Stripped LVM (RAID 0) performance on a NAS system

Now I am setting up a new NAS and to be able to decide if I should use Stripped LVM I did some measurements. Stripped LVM means the the data volume is spread across 2 physical disks and data reads and writes are executed in parallel to the two disks, so in theory this will duplicate the disks speed. However stripping has one disadvantage that if one of the disks fails then all data is lost, while with normal volumes, there are chances that from the functional disk it is possible to restore the data. The NAS has a Gigabit Ethernet LAN connection so in theory 125 MBytes/sec speeds can be achieved.

To do the tests I have set up two 200 GByte logical volumes on the LVM containing two 4 Tbytes physical disks, one stripped across the two disks and the other without stripping.

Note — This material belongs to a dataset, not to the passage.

First-principles data

With WC, we obtain for a neutral boron-site vacancy (site 3 of 4) in AsB₃P₂ in Pmm2, No. 25 (supercell size: 24 atoms, reference: pure elements) (remark: doubtful: it includes the strain energy of another functional's geometry) a defect formation energy of 2.88 eV.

First I measured the speed within the NAS, using the linux DD command:

On the normal volume:

>dd if=/dev/zero of=/media/data/Adatok/test bs=1M count=2000      2000+0 records in
2000+0 records out
2097152000 bytes (2.1 GB) copied, 13.979 s, 150 MB/s

and on the stripped:

>dd if=/dev/zero of=/media/data/Adatok/test bs=1M count=2000
2000+0 records in
2000+0 records out
2097152000 bytes (2.1 GB) copied, 7.52203 s, 279 MB/s

This looks promising, the stripped disk looks almost 2 times faster (and the overall speed is also pretty impressing).

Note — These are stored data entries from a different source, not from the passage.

Simulation summary

Cl3 Ga1 (C2/m) / vdW-DF-cx / lattice constant a 12.127 Å / lattice constant b 6.945 Å / lattice constant c 7.142 Å / cell angle β 126.23 degrees
cubic Laves phase LaAl2 / PET-MAD, Reuss's bound at 300 K, on a structure that the potential relaxed and DFT didn't / bulk modulus 49 GPa [experiment: bulk modulus 69 GPa]
orthorhombic PdSe2 (Pbca) / BEEF-vdW / energy of formation -0.25 eV per atom
Cr5B3 (I4/mcm) / AM05 / spin moment of Cr 0.00 μB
First-principles data

[HSE] diamond-cubic Ge [No. 227], divacancy, at the measured lattice, charge -1, spin 1/2, about Cs symmetry, nucleus: Ge with 3 Ge at 2.48 to 2.50 Å, 3.42 Å from the atom with the most spin (remark: this charge is never the stable one; may be spin-contaminated; the isotropic part lacks core polarization): principal ⁷³Ge hyperfine value (smallest in size) = -133 MHz, principal ⁷³Ge hyperfine value (middle in size) = -133 MHz, principal ⁷³Ge hyperfine value (largest in size) = -156 MHz
[HSE] zinc-blende Si0.5Ge0.5 [No. 216], silicon vacancy, an ordered alloy, charge -3, spin 1/2, about C2v symmetry, nucleus: Ge with 3 Si at 2.43 to 2.47 Å, with the most spin, mean of 2 alike (remark: the isotropic part lacks core polarization): principal ⁷³Ge hyperfine value (smallest in size) = -198 MHz, principal ⁷³Ge hyperfine value (middle in size) = -200 MHz, principal ⁷³Ge hyperfine value (largest in size) = -223 MHz
[HSE] alpha-Al2O3 [No. 167], germanium-on-aluminum substitution paired with the aluminum vacancy, charge +1, spin 3/2, about C3 symmetry, nucleus: Ge with 6 O at 1.86 to 1.94 Å, part of the defect, 3.82 Å from the atom with the most spin (remark: a state with opposed spins is lower; the ground state is unsure; the isotropic part lacks core polarization): principal ⁷³Ge hyperfine value (smallest in size) = 0.27 MHz, principal ⁷³Ge hyperfine value (middle in size) = 0.37 MHz, principal ⁷³Ge hyperfine value (largest in size) = 0.37 MHz
[HSE] rutile GeO2 [P42/mnm], F on O's site next to a vacancy of Ge, charge -2, spin 1/2, about Cs symmetry, nucleus: Ge with 6 O at 1.77 to 1.95 Å, 3.36 Å from the atom with the most spin, mean of 2 alike (remark: the isotropic part lacks core polarization): principal ⁷³Ge hyperfine value (smallest in size) = 0.81 MHz, principal ⁷³Ge hyperfine value (middle in size) = 1.02 MHz, principal ⁷³Ge hyperfine value (largest in size) = 1.07 MHz
[HSE] wurtzite GaN [P63mc], Ge on Ga's site next to a vacancy of Ga, charge 0, spin 1, about C1 symmetry, nucleus: Ge with 4 N at 1.79 to 1.91 Å, part of the defect, 5.12 Å from the atom with the most spin (remark: the isotropic part lacks core polarization): principal ⁷³Ge hyperfine value (smallest in size) = 0.14 MHz, principal ⁷³Ge hyperfine value (middle in size) = 0.19 MHz, principal ⁷³Ge hyperfine value (largest in size) = 0.22 MHz
[HSE] low quartz (SiO2), germanium-on-silicon substitution paired with a nitrogen-on-oxygen substitution, charge 0, spin 1/2, about C1 symmetry, nucleus: Ge with 3 O at 1.73 Å and 1 N at 1.80 Å, part of the defect, 1.8 Å from the atom with the most spin (remark: the isotropic part lacks core polarization): principal ⁷³Ge hyperfine value (smallest in size) = 21.3 MHz, principal ⁷³Ge hyperfine value (middle in size) = 22.8 MHz, principal ⁷³Ge hyperfine value (largest in size) = 23.7 MHz
[HSE] 2H-AlN, germanium-on-nitrogen substitution, charge +2, spin 3/2, about C3v symmetry, nucleus: Ge with 4 Al at 2.40 to 2.44 Å, part of the defect and with the most spin (remark: the isotropic part lacks core polarization): principal ⁷³Ge hyperfine value (smallest in size) = 4.81 MHz, principal ⁷³Ge hyperfine value (middle in size) = 4.81 MHz, principal ⁷³Ge hyperfine value (largest in size) = 5.78 MHz
[HSE] c-Si, germanium substitutional paired with a zinc substitutional, charge +1, spin 3/2, about C3v symmetry, nucleus: Ge with 3 Si at 2.39 Å and 1 Zn at 2.49 Å, part of the defect, 2.49 Å from the atom with the most spin (remark: the ground state is unsure; probably depends on the cell's size; sensitive to the k-mesh; the isotropic part lacks core polarization): principal ⁷³Ge hyperfine value (smallest in size) = -2.03 MHz, principal ⁷³Ge hyperfine value (middle in size) = -2.03 MHz, principal ⁷³Ge hyperfine value (largest in size) = -16.5 MHz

In the next step I have set up a Samba share and used CrystalMark to measure the speeds on the Windows 7 client machine:


What can be seen, that with 100MB size the results are almost identical and with 1000 MB size the results are also very similar, with some differences with small block sizes. Probably these differences are some kind of measurement error.

So the conclusion is clear, it is not worth to use Raid 0 or LVM stripping in a NAS, because it just reduces the security and doesn't improve the speed.

For comparison I include 3 other measurements done on the same Windows machine with internal/USB disks:


 This may also indicate some explanation for the poor 4K performance; this may be normal for HDDs and with the NAS with small file sizes the cache may help to improve it an almost SSD level.